Today, we have much more science behind how important a whole ecosystem approach to bird protections. Legislation and research goals have expanded to reflect this understanding, where even the representation of introduced species such as starlings can be studied and used to understand broader concepts. Though this bias against predatory species can still be seen in the way we favor certain birds at our bird feeders over others.

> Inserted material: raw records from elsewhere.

Predictions of a model fitted to DFT for known or invented materials (not calculations)

At the ML-HSE level, the (110) surface of Cu6VWSe8 (space group F-43m) (from the bulk band edges) shows an E_vac − E_VBM of 5.08 eV.

At the ML-r2SCAN+rVV10 level, a (112)-oriented AcCaCeSbO6 surface (space group P-1, triclinic) shows an E_vac − E_VBM of 4.80 eV.

At the ML-r2SCAN+rVV10 with HSE06 band edges level, the RhF3 (01-12)/GdNbO4 (110) heterojunction (remark: 4f levels left out) shows a hole barrier from RhF3 into GdNbO4 of -0.36 eV.

According to ML-r²SCAN, a (10-11)-oriented AgScSe2 surface (space group R-3m, rhombohedral) (from the bulk band edges) has an E_vac − E_VBM of 5.50 eV.

At the ML-r²SCAN level, a Ti3Zr/a-SiO2 stack (remark: a learned potential made the glass) shows an ideal work of separation with unrelaxed surfaces of 3.45 J m-2.

According to ML-r²SCAN, NaSnBiIrPd7 (space group P3m1, trigonal) has a rigidity modulus of 38.8 GPa.

According to ML-HSE, O_i in C16H13ClINO (space group P-1, triclinic) (remark: further charges may be stable) has a donor level (+1/0) above E_v of 0.30 eV.

According to ML-r²SCAN, TiGaMo4 (space group C2/m, monoclinic) has a predicted electronic band gap of 0.00 eV.

According to ML-r2SCAN+rVV10, ZnInAlTe4 (space group R3m, rhombohedral) has a formation energy of -0.45 eV/atom.

At the ML-r2SCAN with HSE06's shift level, a-TiMgYZrOx (Ti:Mg:Y:Zr = 28:26:24:22) (remark: a learned potential made the glass; this method failed a lab check) shows a predicted E_g (Tauc) of 4.53 eV.

At the ML-HSE level, GdO(OH) (space group P21/m, monoclinic) (remark: without LO-TO splitting) shows a highest-frequency Γ mode without LO–TO splitting of 3775 cm-1.

At the ML-r2SCAN with HSE06 band edges level, Ge_P in Ag2P3 (space group C2/m, monoclinic) (in the growth regime where the defect forms most readily) (remark: further charges may be stable) shows a formation energy with the Fermi level at midgap of 0.57 eV.

At the ML-r2SCAN+rVV10 level, Ca3PN (100)/SnTe (100), lattice match 3 (remark: this method failed a lab check) shows a separation work of 1.10 J m-2.

At the ML-r²SCAN level, amorphous Al63La24Hf13 oxide (remark: a learned potential made the glass) shows a zero-frequency dielectric constant of 14.0.

According to ML-r2SCAN+rVV10 with HSE06 band edges, a film of CuAu (101) on CaTiO3 (100) has a Φ_Bn of 0.39 eV.

At the ML-r²SCAN level, Gd3Al2RhO9 (space group P-1, triclinic) shows a m_e* of 3.6 m_e.

According to ML-HSE06+D3, P8Se3S9 (space group P-1) has a predicted electronic band gap of 2.49 eV.

At the ML-r²SCAN level, In3(B12H12)Br (space group R-3m) shows a m_e* of 0.72 m_e.

At the ML-r2SCAN+rVV10 level, P42/mnm CrO2(110) on P63/mmc TiSe(10-10) (remark: this method failed a lab check) shows a separation work of 2.71 J m-2.

At the ML-r2SCAN+rVV10 level, Si (100)/Ca4Al6O13 (100) (remark: this method failed a lab check) shows a separation work of 1.20 J m-2.

At the ML-r2SCAN+rVV10 level, Sm2Te4NO (space group P-1, triclinic) shows a formation energy of -1.46 eV/atom.

According to ML-r2SCAN+U+rVV10, the (001) surface of CrO3 (space group P21/c) has an E_vac − E_VBM of 8.83 eV.

At the ML-HSE level, V_P in Li3PO4 (space group I-42m, tetragonal) (remark: further charges may be stable) shows an acceptor level (0/-1) above E_v of 3.70 eV.

According to ML-r2SCAN with HSE06 band edges, Sn on Sb's site in MgTa2Ir3Sb3 (space group Cc) (remark: further charges may be stable) has an acceptor level (0/-1) above E_v of 0.03 eV.

At the ML-r2SCAN+rVV10 level, Al7Ge2P7 (space group R3m) shows a rigidity modulus of 47.8 GPa.

According to an ML model of a dielectric-dependent hybrid + spin-orbit coupling, the junction between LaInO3 and LaSc0.75Al0.25O3 (substrate: SrHf0.75Ti0.25O3(001)) (remark: this method failed a lab check) has a hole barrier from LaInO3 into LaAl0.25Sc0.75O3 of 0.19 eV.

According to ML-r2SCAN+rVV10, CaF2 (110)/MgAl2O4 (110) (remark: this method failed a lab check) has a separation work of 1.27 J m-2.

According to ML-r²SCAN, a (105)-oriented Hf2Mg5Rh2W6 surface (space group Immm, orthorhombic) has a workfunction of 4.00 eV.

According to ML-revTPSS, LaCo5 (space group P6/mmm) has a formation energy of 0.02 eV/atom.

At the ML-r2SCAN+rVV10 level, Ca4NiGa3 (space group P63/mmc, hexagonal) shows a predicted electronic band gap of 0.00 eV.

At the ML-HSE06, on the structure from r2SCAN+U level, Al10Fe5O16 (space group Pbcm, orthorhombic) shows a high-frequency relative permittivity of 4.01.

According to ML-GGA-PBEsol, a (310)-oriented RhSn2Ni2 surface (space group C2/m, monoclinic) has a surface energy γ of 1.46 J m-2.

While we admire and even mythologize our owls and praise the role they play in balancing the rodent population, it can be harder to appreciate birds like Cooper’s hawks that predate on colorful songbirds at our bird feeders. Each bird still has an important role and incredible adaptations. We allow for this sensory experience at our classes at Avian Behavior International and our offsite programs, where audience can experience bird flight up close and see how silent owl flight works, witness the dynamic falcon flight, and watch a hawk make fast decisions in real time.

owl handling experience

Lure tying for fly fishing lures using feathers has also become more sustainable. The push to use synthetic feathers has decreased the pressure on important bird species. However, there is still a black market that can have insidious impacts not just on birds but important science and history that has done irreparable harms. The book The Feather Thief is a great one for true crime-loving bird nerds.

Stealing specimens from museums, some of which have been collected and have unmatched data from centuries ago, has made the headlines. Feathers as well as the data about where the bird was found hold critical information about the environment and health of the bird and can be used and studied. When these go missing, we lose information that could help us save the birds alive today. You can learn more in This American Life’s Episode, The Feather Heist.

Feathers are incredibly cool. They make birds what they are, the link birds to dinosaurs, and they are fragile, strong, and multi-faceted. If you have found a feather and you aren’t sure what it is from, you can look it up at US Fish and Wildlife Feather Atlas

A handy guide is the Bird Feathers

We know the US can have some kooky laws and sometimes it seems overbearing, but the laws that protect birds come from a time when the birds that we take for granted in our pastures, our wetlands, our sloughs, and our backyards had no one to watch over them and much more habitat to hide in. They need all the help they can get!